Course Syllabus: MLAS 260-82 syllabus summer 2012.pdf

 

 

MLAS 280 04:

The Tangled Web of Astronomy and Religion

Instructor:  David Weintraub
Location: Buttrick 205
Days and Time: Mondays, 6:30p.m.-9:30p.m.
First class: June 4, 2012

Course Description:
The interdependence of cosmological theories and religious teachings from the eighth century B.C.E. to the middle of the seventeenth century.  This course is, at its foundation, about the trial of Galileo Galilei by the Roman Inquisition (the Congregation of the Holy Office) in 1633. In order to understand why Galileo was put on trial and to discuss and evaluate both the cases for the prosecution and for the defense, we must understand Galileo's astronomy and why his astronomy was an issue for the Roman Catholic Church in the early seventeenth century.  To understand Galileo's astronomy, we need to know about the theories of the universe constructed by by the Babylonians, the early and classical Greeks (including Plato and Aristotle) and Romans (Ptolemy), progress in astronomy in the first millenium, debates in physics in the late Middle Ages, and the breakthrough ideas of Copernicus, Tycho, and Kepler in the sixteenth and seventeenth centuries. To understand the relationship between Galileo's astronomy and early seventeenth century Roman Catholic theology, we must understand the original Platonic (Augustinian) underpinnings of early Catholic theology and the struggles of early Catholic intellectual leaders in establishing Christian dogma, the Aristotelian (Thomist) foundation of medieval Catholic theology, and the intellectual struggle between Aristotelian and Catholic concepts about the physical universe. Our main texts will be Dava Sobel's Galileo's Daughter, Plato's Timaeus, Aristotle's On the Heavens, Galileo's Siderius Nuncius and Letter to Madame Christina, and some original documents from the Inquisition trial of Galileo. 


Course Instructor:
David Weintraub is a Professor of Astronomy and the Director of Undergraduate Studies in the Department of Physics and Astronomy, Director of the Program in the Communication of Science and Technology, and co-Director of the Program in Scientific Computing at Vanderbilt University, where he has been since 1991.  He is currently Chair of the University Faculty Senate and served previously as Chair of the College of Arts & Science Faculty Council.  Prior to joining the faculty at Vanderbilt, he earned his undergraduate degree at Yale, his doctoral degree at UCLA, and was a postdoctoral scholar at the University of Florida.  He teaches basic classes in astronomy, advanced courses in astrophysics and on black holes, as well as a course on the trial of Galileo. 

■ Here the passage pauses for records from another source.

Relaxed surfaces of Hg5GeSe6Cd12S12 (Cm)

Miller indices refer to the conventional cell with roughly a = 15.6 Å, b = 12.6 Å, c = 10.0 Å, beta = 105.4°. A slab's termination, or an adsorbate's site, needn't be the most stable one. Unless it was free, the lattice is the bulk crystal's, which may come from another functional.

A (010) slab (24 Cd, 2 Ge, 10 Hg, 24 S and 12 Se atoms), relaxed in r2SCAN+rVV10 with the first 24 atoms held:
72
Lattice="10.0208 0 0 3.969 14.9891 0 0 0 24.8651" pbc="T T F"
Hg 8.474 1.516 11.437
Ge 3.366 2.41 11.437
Se 5.884 2.602 11.437
Se 9.996 3.659 11.437
Hg 8.598 5.968 11.437
Hg 2.92 6.521 11.437
Se 10.575 7.736 11.437
Se 4.662 8.554 11.437
Hg 3.404 10.904 11.437
Hg 7.95 11.697 11.437
Se 5.338 12.673 11.437
Se 9.184 13.944 11.437
S 2.686 1.191 13.44
Cd 10.765 13.412 13.428
Cd 5.625 4.223 13.546
S 7.922 10.217 13.542
S 11.892 11.133 13.482
Cd 4.975 14.236 13.492
S 8.66 0.173 13.569
S 3.272 5.22 13.599
S 7.294 6.117 13.601
Cd 6.175 8.392 13.6
Cd 10.238 9.215 13.588
Cd 1.416 3.457 13.68
S 10.03 3.564 7.107
S 5.83 2.788 7.234
S 10.56 7.815 7.156
S 4.742 8.642 7.173
S 5.236 12.885 7.199
S 9.438 13.555 7.251
Cd 8.13 2.17 7.795
Cd 9.295 5.816 7.774
Cd 2.84 7.232 7.787
Cd 3.95 10.885 7.809
Cd 7.5 12.18 7.842
Cd 4.686 0.754 7.999
Cd 1.408 3.369 9.14
Cd 6.142 8.388 9.238
Cd 10.259 9.209 9.221
S 8.612 0.199 9.282
Cd 5.574 4.215 9.28
S 3.215 5.213 9.255
S 7.284 6.099 9.265
S 7.926 10.207 9.339
S 11.974 11.102 9.319
Cd 4.895 14.176 9.324
Cd 10.756 13.336 9.405
S 2.678 1.13 9.508
Cd 4.207 0.85 15.521
Cd 3.381 10.861 15.525
S 5.158 12.732 15.536
S 9.269 13.542 15.517
Cd 8.259 1.725 15.581
S 5.916 2.767 15.605
Cd 8.844 5.957 15.616
Cd 2.965 6.777 15.621
S 10.637 7.739 15.583
S 4.732 8.644 15.643
Cd 7.484 11.691 15.579
S 9.953 3.645 15.692
Hg 5.495 4.743 17.141
Hg 4.691 14.646 17.15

Weintraub's research interests are focused on questions involving how planets form and whether the formation and existence of planets is something that is normal or unusual around other stars.  For his research he has used telescopes in Arizona, California, Hawaii, Massachusetts, New Mexico, Wyoming, Spain and Chile as well as orbiting telescopes, including the NASA’s Hubble Space Telescope and Chandra X-ray Observatory.  He is the author of about 70 refereed journal articles based on these research projects and has had five students complete their PhDs under his supervision, all of whom remain in the field as professional astronomers.

Weintraub was awarded the Chancellor’s Cup in 2001 (awarded annually to the Vanderbilt faculty member 'who has made the greatest contribution outside the classroom to undergraduate student-faculty relations in the recent past'), the Jeffrey Nordhaus Award for Excellence in Undergraduate Teaching in the College of Arts  & Science in 2003, the Chancellor’s Award for Research in 2005, the Thomas Jefferson Award in 2009, recognizing a Vanderbilt faculty member “for distinguished service to Vanderbilt through extraordinary contributions as a member of the faculty in the councils and government of the University,” and the Ernest A. Jones Outstanding Faculty Advisor Award in 2011. His first book Is Pluto a Planet? was published in 2006 by Princeton University Press.  His second book How Old is the Universe?, which was released in January 2011, also by Princeton University Press, is currently being translated into both Spanish and Polish.